I’ve warmed a sandwich with an iron and eaten it in the glow of a lava lamp. I’m far from being an esteemed epicure, gourmet, gourmand or gastronome, but I’m an omnivore and have eaten the following: Rocky Mountain oysters, scrapple, ants, dandelions, durian (the smell knocked a vulture off a manure spreader), raccoon, skyline chili, grasshoppers, lutefisk, grubs, Spam, snake, Limburger cheese, crawdad, tongue, okra, blood sausage, woodchuck, nettles, calamari, two-burner peppers (they burn going in and coming out), muskrat, head cheese, bear and various UFOs (unidentified fried objects). I’ve eaten a ton of mosquitoes while yawning as I mowed the lawn. I’ve eaten all those things voluntarily and not because I was being tortured as a suspected spy. The only secret I divulged was that I liked some a lot and others, not so much.

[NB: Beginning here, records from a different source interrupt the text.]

Calculated properties

According to r²SCAN, La2RuZn16 (R3m) has a number of electrons in occupied 3d states per Zn atom of 10 and a DOS-weighted average of E − EF over occupied Zn 3d states of -7.54 eV.
According to r²SCAN, Pd6PtGe (Cmmm) has a density of states at the Fermi level of 0.87 per eV per atom.
According to r²SCAN, tetragonal Ba₃In₂O₆ (I4/mmm, #139) has a hydrostatic pressure coefficient of the energy gap of 16.0 meV/GPa, a theoretical dE_g/d ln V of -1.60 eV and an inverse volume compressibility of 100 GPa.
According to r²SCAN, hexagonal Ti₄C₂SbSe (P6̄m2, #187) has an interband part of Im ε(ω) at a photon energy of 3 eV of 9.2 and an interband part of Im ε(ω) at a photon energy of 5 eV of 13.
At the r²SCAN level, monoclinic PdCu₂Ga₂ (C2/m, #12) shows a width of the hyperbolic frequency range of 0.00 eV and a ⟨ε2^inter⟩ (800–2500 nm) of 28.
According to r²SCAN, orthorhombic La₃Pt₄As₄ (Immm, #71) has a minimum platinum–arsenic bond distance d_min of 2.44 Å and a minimum lanthanum–platinum bond distance d_min of 3.20 Å.
According to r²SCAN+U, orthorhombic Ce₃NbO₇ (Cmcm, #63) has a formation energy from the elements of -3.67 eV/atom.
According to HSE, rhombohedral Ca₆P₃N (R3̄, #148) has a theoretical band gap of 2.04 eV.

I’ve never eaten escargot or kimchee. I’d procured kimchee and looked forward to sampling it, but it disappeared. My wife called it a mystery.

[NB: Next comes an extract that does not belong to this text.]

a tunnelling model on HSE06+SOC predicts that an amorphous Ti0.33(Si,Ge)0.67 contact on Si0.5Ge0.5 (sample 4) with As in place of the plane-2 Si atom at site 3 (adjacent to 1 Ti, 3 Ge and 1 Si) has a log₁₀[ρc/(Ω cm²)] of -9.25.
BEEF-vdW (VASP) predicts that oxygen on a monolayer of Ru on Re(0001), after 1.37 L of O2 at 350 K has an adsorption energy E_ads of the final O adatoms of -2.08 eV and an integral adsorption energy per O atom of -2.56 eV.
r2SCAN (VASP, relaxed) gives the S-doped a-Ti0.50Si0.50/Si contact (sample 1, dopant on Si site 1 in the film, coordination 4 Ti + 1 Si) an E_seg (bulk → site) of -2.65 eV, an electron Schottky barrier shift ΔφBn of 0.085 eV and a volume change on adding the dopant of -1.75 Å³.
r2SCAN (our DFT code, on VASP's structure, k points: 4) predicts that sample 1 of Si0.5Ge0.5 contacted by amorphous Ni0.50(Si,Ge)0.50 with the Si atom at site 2 of plane 2 (adjacent to 2 Ge and 2 Si) replaced by Ga has an E_seg (bulk → site) of -0.35 eV and an electron Schottky barrier shift ΔφBn of 0.234 eV.
CCSD(T) at the basis limit predicts that the insertion of BF into H3Si-SiH2CH3 has an activation barrier for insertion of 105.75 kJ mol⁻¹ and a product energy relative to separated reactants of -135.13 kJ mol⁻¹.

I’ve never dined on bird’s nest soup and I never will. It’s made of bird saliva. It sounds like it’d be an open sore of a dish. Our saliva is 99.5% water. Swiftlet spit is only 10% water with 85% being mucous. Edible bird’s nests are built by swiftlets, small birds found in Southeast Asia. Swiftlets live in dark caves and, similar to bats, use echolocation for navigation. The swiftlet makes its nest from strands of gummy saliva produced by the glands under its tongue. People in Malaysia and Thailand farm the swiftlets by using empty houses for swiftlet nesting. They make more money than renting the buildings to humans. It’s swiftlet ranching, which allows the ranchers to wear cowboy hats. Bird’s nest soup is incredibly expensive, but I wonder how hungry the first guy was who said, “I’m going to eat a bird nest of spit.”
I spoke at things in southern Louisiana and needed nourishment. I ate alligator, crawfish, gumbo and jambalaya. Both gumbo and jambalaya included some combination of sausage, chicken, shrimp, rice, onions, bell peppers, okra and celery. I concluded that gumbo is a thick stew served over rice and jambalaya is a stew cooked with rice, but don’t take that as gospel. What do I know? A fellow there told me I’d eaten nutria. I hope I did so I won’t have to eat it again. A nutria is a large rodent who has never run for Congress. I’m no Thomas Jefferson, but I made a Louisiana Purchase. I brought home boudin (boo-dan), a highly seasoned pork and rice dressing stuffed into a sausage casing. It’s sold in nearly every grocery store and gas station. I bit into one end and squeezed the filling into my mouth because boudin has squeezability like a tube of toothpaste.
After a lifetime of eating, what’s the worst food I’ve eaten?
I reckon I haven’t eaten it yet.
But my cooking has taught me that not everything is meant to be eaten.